### [DOCUMENT SEGMENT]
*** Begin section ***

FIG. 1 is a schematic longitudinal sectional view showing a configuration of an electroplating apparatus for steel pipes according to an embodiment of the present invention. As shown in FIG. 1, an electroplating apparatus 1 is an apparatus configured to apply an electroplated coating to a female thread 20b of a steel pipe 20.

The female thread 20b is formed on the inner periphery of one of the pipe end portions 20a of the steel pipe 20. FIG. 1 shows an embodiment in which the steel pipe 20 is positioned generally horizontally. Alternatively, the steel pipe 20 may be positioned in an inclined manner such that the end region at the electroplating apparatus 1 side is slightly lower than the opposite end region. Positioning the steel pipe 20 in an inclined manner as described above has advantages in respect of preventing leakage of the plating solution from the interior of the steel pipe 20 to the region opposite to the electroplating apparatus 1 and reducing the retention of the plating solution in the pipe end portion 20a when the plating solution is discharged. In the following description, by way of example, the steel pipe 20 is a seamless oil country tubular good having a long length configured to be connected with an integral-type threaded joint.

The electroplating apparatus 1 includes an inner seal member 2, a capsule 3, an insoluble anode 4, and a plating solution supply mechanism 5. In the following, these structural elements are described one by one.

[Inner Seal Member]

The inner seal member 2 is inserted into the interior of the steel pipe 20 and is placed at a predetermined location 20c longitudinally (horizontal direction in FIG. 1) inward of the region on which the female thread 20b is formed. The inner seal member 2 is in contact with the entire circumference of the inner peripheral surface of the steel pipe 20, and divides the interior of the steel pipe 20 at the predetermined location 20c. In this manner, the inside of the pipe end portion 20a is sealed internally by the inner seal member 2. The predetermined location 20c as referred to herein is not particularly limited as long as it is longitudinally inward of the region on which the female thread 20b of the steel pipe 20 is formed.

*** End section ***

### [TO DO]
(1) Explain why the electroplating apparatus description considers it advantageous to position the steel pipe 20 in an inclined manner. Use one to three sentences.
(2) According to the electroplating apparatus description, on which part of the steel pipe 20 is the female thread 20b formed?
(3) List every structural element that the electroplating apparatus description says is included in the electroplating apparatus 1, with its reference number.

### [THE DATA]
*** Begin section ***

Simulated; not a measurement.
{"material": "amorphous SiO₂/largely crystalline HfO₂ with an oxide layer of 75% Sn and 25% Ti", "family": "dipole layers between amorphous silica and largely crystalline hafnia", "design": {"dopant": "Ti", "codopant": "Sn", "share": 75}, "added_cations_1e14_per_cm2": {"Sn": 5.44, "Ti": 1.81}, "method": "Learned potentials made this structure. NEP89 quenched the two films, and PET-MAD relaxed them, and then, with every mass set to 25 u, melted the middle of the stack at 5000 K, held it at 3200 K for 4.5 ps, cooled it to 1400 K in 9 ps and then to 100 K, and relaxed it. r²SCAN at 500 eV (PAW, Γ point, dipole correction) then relaxed it for up to 12 steps, towards 0.12 eV/Å. Atoms tagged 0 stayed where the potentials put them, and those tagged 2 moved as one body. The undoped stacks' and crystalline oxides' values were calculated beforehand in the DFT code, with the same PAW files. A threshold shift is the vacuum step of a blank, which is the same stack with a layer of HfO₂, less this stack's.", "check_against_measurements": "This method missed its check: for six elements, differences between mean shifts were 0.32 V off, where 0.25 was allowed and predicting no change gives 0.44. That supports a large change's direction, and not its size. The other quantities are unchecked. No measured shift was compared for Sn. Measured with Ti alone, in other stacks: about +0.25 V for 1 nm of its oxide (Maeng et al., Applied Physics Letters 96, 082905, 2010).", "limits": "There is no silicon channel, gate metal or fixed charge, and the layer was put at the interface by hand. The potentials have no explicit long-range electrostatics. PET-MAD's energies favour large dipoles more than r²SCAN's do, so it probably exaggerates differences between layers. The slab's free faces can set its gap. The melt's height is fixed by an assumed volume for each oxide, which the added thickness mostly repeats.", "note": "This is one small glass. Its step scatters from glass to glass by 0.6 to 1.2 V, depending on the layer, so only the mean of many is a prediction. A state's shares are as the DFT code divides it among the atoms, and another division would give other shares.", "zero_of_the_shifts": "The blank only adds HfO₂ to HfO₂, which should shift nothing, yet its vacuum step lies 0.26 ± 0.05 V from that of the stack with no layer, for an unknown cause. So the zero of these shifts is unsure by about that much, and those from the blank were mostly more negative than the measured ones. This layer's mean shift is negative from the blank and positive from the stack with no layer, so the calculation doesn't show which way it moves a threshold.", "threshold_shift_of_all_cells_V": {"mean": -0.177, "standard_error": 0.064, "cells": 120, "mean_from_the_stack_with_no_layer": 0.059}, "r2SCAN": {"vacuum_step_hafnia_less_silica_eV": -1.335, "slab_gap_eV": 2.909, "highest_filled_state_shares": {"O": 0.94, "Si": 0.0, "Hf": 0.06, "Sn": 0.0, "Ti": 0.0}, "lowest_empty_state_shares": {"O": 0.44, "Si": 0.01, "Hf": 0.04, "Sn": 0.24, "Ti": 0.27}, "threshold_shift_V": 0.384, "largest_force_left_eV_per_angstrom": 0.06, "dopants": {"Sn": {"effective_coordination_number": 4.68, "oxygen_bond_angstrom": 2.006, "share_of_its_oxygens_on_Si": 0.28, "share_of_its_oxygens_on_Hf": 0.6}, "Ti": {"effective_coordination_number": 4.3, "oxygen_bond_angstrom": 1.878, "share_of_its_oxygens_on_Si": 0.2, "share_of_its_oxygens_on_Hf": 0.5}}, "Si_O_Si_bridges": 44, "oxygens_on_one_Si": 8, "O_O_bonds": 0}, "structure_from_the_learned_potentials": {"cell_angstrom": [10.5, 10.5, 29.0], "elements": "O O O O Si O O Si O O O Si O O Si O O Si O O O O O O O O O O Si O Si O Si O O Si O Si O O O O Si O Si O O Si O O Si Si Si O O Si O O O O O Si Si O Si Si O Si Si Si O O O O O O O O O O Hf Hf Hf Hf Hf O Hf O O Hf Hf O O O O O O O O Hf O O O Hf Hf O Hf O O Hf Hf O Hf O O Hf O O O O O O Hf O O Hf Hf Hf O O Hf Hf Hf O Hf O O O O O O O O O O O Sn O Sn O O O O Sn Sn O Sn O O Sn O Ti O O O O O Ti", "tags": "010000101011000010001100101101100111011101101010101010001111111000110110212121212221211122121222221122121221111222212111122112112111222211111221111111111111111111111111", "positions_angstrom": [[1.927, 1.31, 7.611], [8.551, 9.447, 9.802], [3.949, 4.829, 5.84], [0.362, 1.265, 5.49], [1.901, 1.433, 5.978], [4.692, 8.739, 5.356], [6.115, 6.826, 11.882], [2.369, 4.428, 5.97], [3.968, 3.751, 13.118], [0.579, 6.617, 7.414], [0.238, 6.747, 12.43], [4.7, 6.992, 12.617], [9.398, 4.539, 7.191], [5.057, 4.369, 8.04], [8.849, 8.543, 6.035], [2.846, 0.21, 5.464], [10.256, 9.234, 11.825], [0.757, 1.27, 8.727], [10.086, 7.746, 5.314], [2.122, 8.178, 5.835], [8.945, 0.972, 11.223], [8.421, 5.768, 12.01], [7.41, 8.107, 5.402], [7.438, 3.297, 8.416], [5.166, 2.484, 9.915], [5.612, 6.641, 6.649], [4.431, 8.326, 9.8], [2.052, 8.311, 11.028], [5.364, 5.053, 6.61], [9.967, 3.322, 11.6], [2.831, 4.82, 12.621], [6.166, 9.104, 7.474], [8.04, 3.655, 6.939], [1.906, 4.181, 11.467], [0.141, 4.923, 9.535], [8.848, 7.97, 9.21], [9.86, 1.13, 7.923], [9.722, 10.188, 10.633], [5.837, 0.949, 11.923], [1.024, 2.534, 9.653], [2.357, 2.89, 5.416], [7.84, 5.884, 18.028], [7.198, 6.036, 10.989], [6.804, 4.389, 6.128], [0.639, 3.776, 10.58], [1.598, 4.3, 7.425], [3.617, 0.134, 10.873], [5.981, 8.136, 6.166], [9.854, 4.652, 13.99], [1.528, 5.65, 5.215], [5.04, 0.954, 10.517], [9.491, 1.085, 6.336], [6.027, 3.684, 9.198], [8.904, 10.156, 5.884], [3.611, 9.394, 7.662], [0.962, 7.053, 5.896], [2.039, 5.336, 13.935], [10.279, 7.54, 9.882], [7.712, 6.912, 9.699], [0.567, 0.035, 9.768], [6.484, 4.71, 10.379], [9.523, 1.98, 12.372], [3.523, 8.989, 11.024], [8.875, 8.168, 7.61], [4.966, 9.235, 8.553], [0.256, 5.11, 7.929], [4.24, 8.542, 12.434], [9.441, 6.09, 13.237], [3.306, 9.262, 6.062], [0.509, 7.893, 11.309], [5.573, 0.068, 9.281], [8.444, 2.309, 6.116], [2.61, 6.88, 23.723], [2.714, 0.451, 20.141], [2.606, 1.631, 23.726], [7.882, 9.246, 13.477], [6.108, 9.32, 23.782], [9.938, 2.811, 19.233], [4.355, 1.67, 21.772], [6.04, 8.369, 19.578], [9.609, 5.509, 22.252], [4.359, 2.924, 23.356], [0.86, 8.172, 23.353], [9.389, 4.562, 18.471], [7.857, 8.173, 23.353], [4.555, 0.976, 17.622], [0.804, 7.034, 19.553], [9.58, 0.45, 20.086], [7.858, 1.673, 21.771], [0.859, 2.922, 23.354], [1.041, 1.615, 19.636], [2.609, 9.321, 23.785], [9.566, 5.777, 20.095], [0.86, 4.394, 21.965], [0.854, 1.672, 21.77], [2.609, 4.072, 23.783], [9.607, 6.877, 23.724], [7.856, 6.922, 21.769], [2.648, 5.89, 20.136], [3.065, 2.049, 16.303], [6.107, 6.879, 23.723], [9.609, 4.068, 23.777], [9.71, 9.768, 15.959], [2.611, 0.259, 22.257], [9.495, 9.647, 18.248], [6.108, 1.63, 23.726], [6.108, 5.509, 22.252], [2.177, 2.331, 18.029], [0.88, 5.325, 18.389], [7.729, 7.309, 19.503], [4.202, 1.72, 19.645], [7.858, 9.646, 21.966], [6.108, 0.259, 22.256], [9.609, 9.317, 23.777], [6.109, 4.071, 23.78], [7.974, 1.75, 19.693], [4.356, 6.92, 21.766], [4.892, 2.412, 15.437], [8.118, 8.396, 17.584], [2.558, 3.112, 20.187], [6.768, 0.171, 15.262], [4.358, 4.394, 21.966], [4.358, 8.171, 23.354], [7.865, 0.701, 17.972], [7.525, 3.588, 19.157], [7.859, 2.924, 23.354], [8.052, 8.568, 15.393], [6.122, 4.774, 18.151], [4.358, 9.644, 21.967], [2.099, 0.176, 15.898], [2.746, 4.425, 18.633], [4.388, 7.316, 19.727], [9.61, 0.259, 22.254], [0.862, 9.645, 21.967], [2.609, 5.508, 22.253], [7.858, 4.395, 21.964], [6.076, 1.023, 20.094], [1.454, 2.473, 15.098], [4.649, 3.472, 18.634], [9.526, 8.291, 19.801], [5.445, 5.183, 16.237], [9.609, 1.627, 23.726], [0.858, 6.92, 21.769], [3.367, 8.133, 16.353], [0.84, 0.11, 18.219], [9.257, 2.011, 15.625], [2.1, 9.201, 17.41], [3.583, 6.064, 11.901], [5.25, 4.225, 14.526], [6.171, 7.944, 15.91], [0.153, 1.167, 13.183], [9.814, 4.447, 16.457], [2.693, 4.238, 16.483], [0.239, 0.795, 15.132], [6.346, 1.396, 16.729], [7.145, 4.332, 14.167], [1.002, 4.423, 15.321], [2.65, 8.304, 19.196], [0.482, 8.077, 17.772], [7.095, 0.476, 13.291], [6.075, 5.802, 20.044], [8.466, 3.566, 15.206], [8.917, 7.028, 14.458], [8.191, 2.18, 13.305], [4.749, 6.425, 14.158], [4.364, 6.169, 18.076], [7.164, 3.265, 16.647], [4.741, 6.992, 16.064]]}, "structure_after_r2SCAN": {"cell_angstrom": [10.5, 10.5, 29.0], "elements": "O O O O Si O O Si O O O Si O O Si O O Si O O O O O O O O O O Si O Si O Si O O Si O Si O O O O Si O Si O O Si O O Si Si Si O O Si O O O O O Si Si O Si Si O Si Si Si O O O O O O O O O O Hf Hf Hf Hf Hf O Hf O O Hf Hf O O O O O O O O Hf O O O Hf Hf O Hf O O Hf Hf O Hf O O Hf O O O O O O Hf O O Hf Hf Hf O O Hf Hf Hf O Hf O O O O O O O O O O O Sn O Sn O O O O Sn Sn O Sn O O Sn O Ti O O O O O Ti", "tags": "010000101011000010001100101101100111011101101010101010001111111000110110212121212221211122121222221122121221111222212111122112112111222211111221111111111111111111111111", "positions_angstrom": [[1.927, 1.31, 7.611], [8.515, 9.497, 9.793], [3.949, 4.829, 5.84], [0.362, 1.265, 5.49], [1.901, 1.433, 5.978], [4.692, 8.739, 5.356], [6.153, 6.988, 11.738], [2.369, 4.428, 5.97], [4.06, 3.944, 13.043], [0.579, 6.617, 7.414], [0.279, 6.869, 12.374], [4.736, 7.141, 12.458], [9.398, 4.539, 7.191], [5.057, 4.369, 8.04], [8.849, 8.543, 6.035], [2.846, 0.21, 5.464], [10.218, 9.324, 11.816], [0.757, 1.27, 8.727], [10.086, 7.746, 5.314], [2.122, 8.178, 5.835], [8.939, 1.082, 11.142], [8.449, 5.923, 11.926], [7.41, 8.107, 5.402], [7.438, 3.297, 8.416], [5.166, 2.532, 9.889], [5.612, 6.641, 6.649], [4.415, 8.361, 9.804], [2.036, 8.429, 10.988], [5.364, 5.053, 6.61], [9.956, 3.461, 11.537], [2.91, 4.964, 12.488], [6.166, 9.104, 7.474], [8.04, 3.655, 6.939], [1.961, 4.234, 11.41], [0.168, 4.981, 9.528], [8.841, 8.027, 9.197], [9.86, 1.13, 7.923], [9.685, 10.257, 10.609], [5.754, 0.994, 11.895], [1.009, 2.55, 9.646], [2.357, 2.89, 5.416], [8.014, 6.363, 17.812], [7.216, 6.111, 10.909], [6.804, 4.389, 6.128], [0.674, 3.828, 10.547], [1.598, 4.3, 7.425], [3.563, 0.232, 10.78], [5.981, 8.136, 6.166], [9.939, 4.846, 13.872], [1.528, 5.65, 5.215], [5.012, 1.01, 10.462], [9.491, 1.085, 6.336], [6.042, 3.719, 9.192], [8.904, 10.156, 5.884], [3.611, 9.394, 7.662], [0.962, 7.053, 5.896], [2.136, 5.597, 13.757], [10.276, 7.629, 9.858], [7.714, 6.937, 9.597], [0.559, 0.046, 9.765], [6.505, 4.753, 10.368], [9.512, 2.11, 12.274], [3.494, 9.1, 10.971], [8.875, 8.168, 7.61], [4.966, 9.235, 8.553], [0.256, 5.11, 7.929], [4.229, 8.679, 12.373], [9.461, 6.263, 13.144], [3.306, 9.262, 6.062], [0.504, 8.015, 11.268], [5.562, 0.091, 9.258], [8.444, 2.309, 6.116], [2.789, 7.464, 23.513], [2.863, 0.965, 19.958], [2.785, 2.215, 23.516], [7.865, 9.434, 13.369], [6.287, 9.904, 23.572], [10.12, 3.3, 18.994], [4.534, 2.254, 21.562], [6.231, 8.899, 19.375], [9.787, 6.093, 22.042], [4.537, 3.507, 23.146], [1.038, 8.756, 23.143], [9.561, 5.065, 18.305], [8.036, 8.757, 23.143], [4.711, 1.38, 17.469], [0.988, 7.532, 19.348], [9.78, 0.977, 19.881], [8.036, 2.257, 21.561], [1.037, 3.506, 23.144], [1.2, 2.092, 19.418], [2.788, 9.904, 23.575], [9.751, 6.32, 19.891], [1.038, 4.978, 21.755], [1.033, 2.255, 21.56], [2.787, 4.656, 23.573], [9.786, 7.461, 23.514], [8.034, 7.506, 21.559], [2.838, 6.425, 19.912], [3.233, 2.425, 16.099], [6.285, 7.463, 23.513], [9.787, 4.652, 23.567], [9.85, 10.1, 15.754], [2.789, 0.843, 22.047], [9.66, 10.131, 18.038], [6.287, 2.214, 23.516], [6.287, 6.093, 22.042], [2.465, 2.722, 17.87], [1.06, 5.821, 18.188], [7.906, 7.815, 19.296], [4.353, 2.22, 19.438], [8.036, 10.23, 21.756], [6.287, 0.843, 22.046], [9.788, 9.901, 23.567], [6.288, 4.655, 23.57], [8.166, 2.264, 19.493], [4.535, 7.504, 21.556], [5.087, 2.714, 15.272], [8.259, 8.861, 17.42], [2.673, 3.642, 19.979], [6.872, 0.43, 15.202], [4.537, 4.977, 21.756], [4.536, 8.755, 23.144], [8.056, 1.139, 17.808], [7.727, 4.122, 19.029], [8.037, 3.507, 23.144], [8.181, 8.82, 15.27], [6.31, 5.234, 17.98], [4.537, 10.228, 21.757], [2.301, 0.554, 15.674], [2.918, 4.906, 18.443], [4.595, 7.839, 19.512], [9.788, 0.842, 22.044], [1.041, 10.229, 21.757], [2.787, 6.092, 22.043], [8.036, 4.979, 21.754], [6.255, 1.562, 19.876], [1.568, 2.807, 14.937], [4.827, 3.971, 18.498], [9.704, 8.819, 19.599], [5.544, 5.479, 16.087], [9.787, 2.21, 23.516], [1.036, 7.504, 21.559], [3.442, 8.455, 16.095], [0.998, 0.589, 17.954], [9.431, 2.354, 15.493], [2.284, 9.631, 17.18], [3.66, 6.18, 11.719], [5.393, 4.53, 14.368], [6.288, 8.213, 15.761], [0.202, 1.342, 13.04], [9.957, 4.828, 16.316], [2.829, 4.61, 16.286], [0.392, 1.117, 14.98], [6.504, 1.74, 16.601], [7.285, 4.586, 14.011], [1.114, 4.743, 15.165], [2.874, 8.831, 18.957], [0.663, 8.529, 17.574], [7.082, 0.665, 13.225], [6.249, 6.343, 19.837], [8.592, 3.881, 15.121], [8.973, 7.22, 14.364], [8.191, 2.319, 13.208], [4.836, 6.616, 14.004], [4.563, 6.649, 17.866], [7.322, 3.617, 16.553], [4.827, 7.304, 15.893]]}, "run_times": ["melt and quench of 2 cells with the learned potential PET-MAD, 64 runs (168 atoms): 2,033 to 5,583 s each on 4 vCPUs (AMD EPYC, Intel Xeon).", "r²SCAN relaxation, 127 runs (168 atoms): 109 to 1,089 s each on 16 vCPUs (AMD EPYC, Intel Xeon).", "HSE06 single point, 3 runs (168 atoms): 490 to 1,494 s each on 16 vCPUs (AMD EPYC, Intel Xeon)."]}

*** End section ***

### [EXERCISE ANSWERS]
(1) Inclining the steel pipe 20, with the end region at the electroplating apparatus 1 side slightly lower than the opposite end region, helps prevent the plating solution from leaking from the interior of the pipe to the region opposite to the apparatus. It also reduces the retention of the plating solution in the pipe end portion 20a when the solution is discharged.

(2) On the inner periphery of one of the pipe end portions 20a.

(3)
- Inner seal member 2
- Capsule 3
- Insoluble anode 4
- Plating solution supply mechanism 5